Mr. Putter and Tabby Spill the BeansMr. Putter and Tabby Spill the beans
Cynthia Ryland
Illustrated by Arthur Howard
Fiction
For ages 6 to 9
Houghton Mifflin Harcourt, 2009, 978-0-15-205070-2
  Mr. Putter and his cat Tabby live next door to Mrs. Teaberry and her dog Zeke. They are all the best of friends, and they enjoy trying new things together. One day Mrs. Teaberry calls Mr. Putter, and she says that she has a “new and fun” activity that she wants them to try; she wants to go to a cooking class. Mr. Putter is not at all sure that a cooking class is going to be fun, but he agrees to go with her anyway.
   In the class, they are going to learn “one hundred ways to cook beans.” Mr. Putter does not like the sound of this at all. To be honest, all he really wants to do is to have an ice cream soda, but he is willing to learn about cooking beans because he is fond of Mrs. Teaberry. Who knows, maybe the class will be one of those new things that is enjoyable.
   At first, all goes well in the class. Zeke and Tabby sit under the table and behave themselves, Mrs. Teaberry takes notes about bean recipes, and Mr. Putter listens to what the teacher is saying. By the time they get to the fourteenth recipe, Mr. Putter and Tabby are asleep, and Zeke has discovered that one of the students has a granola bar in her purse. Which is when things start to go wrong.

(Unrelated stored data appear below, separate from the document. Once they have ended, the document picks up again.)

Trigonal HgCuSSe from first principles

This crystal was derived from HgZnSSe (P3m1; itself made from ZnS by substitution) by replacing Zn by Cu.

VASP relaxed the cell in r2SCAN, with PBE PAW potentials (S, Cu, Se, Hg), a 500 eV cutoff, Gaussian smearing of 0.1 eV. A copy was also relaxed with PBEsol (VASP) and the machine-learned potential PET-OMat-S.

Computing times, on virtual CPUs of a shared Intel Xeon server
Method | k-points | One run
r2SCAN (VASP) | 10×10×3 | not given
r2SCAN (GPAW) | 10×10×3 | 8.8 min on 8 CPUs
PBEsol (VASP) | 10×10×3 | not given
PET-OMat-S | n/a | under 1 s on 1 CPU
One run is the wall time to compute the 8-atom cell from scratch, at fixed geometry with those k-points, plus any analysis of its bands, orbitals and charges, which differs between methods.

The formation energy's elemental references include the S8 molecule. The density of states is a broadened average over interpolated bands, and can be 20% or more from the value at the Fermi level itself.

The crystal is trigonal (P3m1). Its primitive cell in JSON:
{"lattice_angstrom": [[3.9804, 0.0, 0.0], [-1.9902, 3.4471, 0.0], [0.0, 0.0, 13.3426]], "species": ["S", "S", "Cu", "Cu", "Se", "Se", "Hg", "Hg"], "fractional": [[0.0, 0.0, 0.9102], [0.3333, 0.6667, 0.181], [0.0, 0.0, 0.7429], [0.3333, 0.6667, 0.5088], [0.6667, 0.3333, 0.4607], [0.3333, 0.6667, 0.6869], [0.6667, 0.3333, 0.2658], [0.3333, 0.6667, 0.9938]]}

Formation energy (eV/atom): r2SCAN gives −0.163, PBEsol gives −0.113, PET-OMat-S gives −0.100
Volume per atom (Å³): r2SCAN gives 22.88, PBEsol gives 22.35, PET-OMat-S gives 23.58
Bulk modulus (GPa): PET-OMat-S gives 56
Density of states at E_F (states/eV per atom): r2SCAN gives 0.53, PBEsol gives 0.53

It has no band gap in r2SCAN, and the states at the Fermi level are mainly Cu d and Se p.

At 0 K, PET-OMat-S finds no imaginary vibration in a supercell of 32 atoms.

   Young readers will find it very hard not to laugh out loud when they see what happens at Mr. Putter’s first cooking class. With great skill Cynthia Rylant builds up the tension, showing her readers what is literally going on under the table while the cooking class is taking place. They will see how Mr. Putter goes along with Mrs. Teaberry’s idea because he is her friend, and they will also appreciate that perhaps it is not such a good idea to take a dog to a cooking class.
   This is just one in a delightful series of books that were written for young readers who are ready for stories with chapters.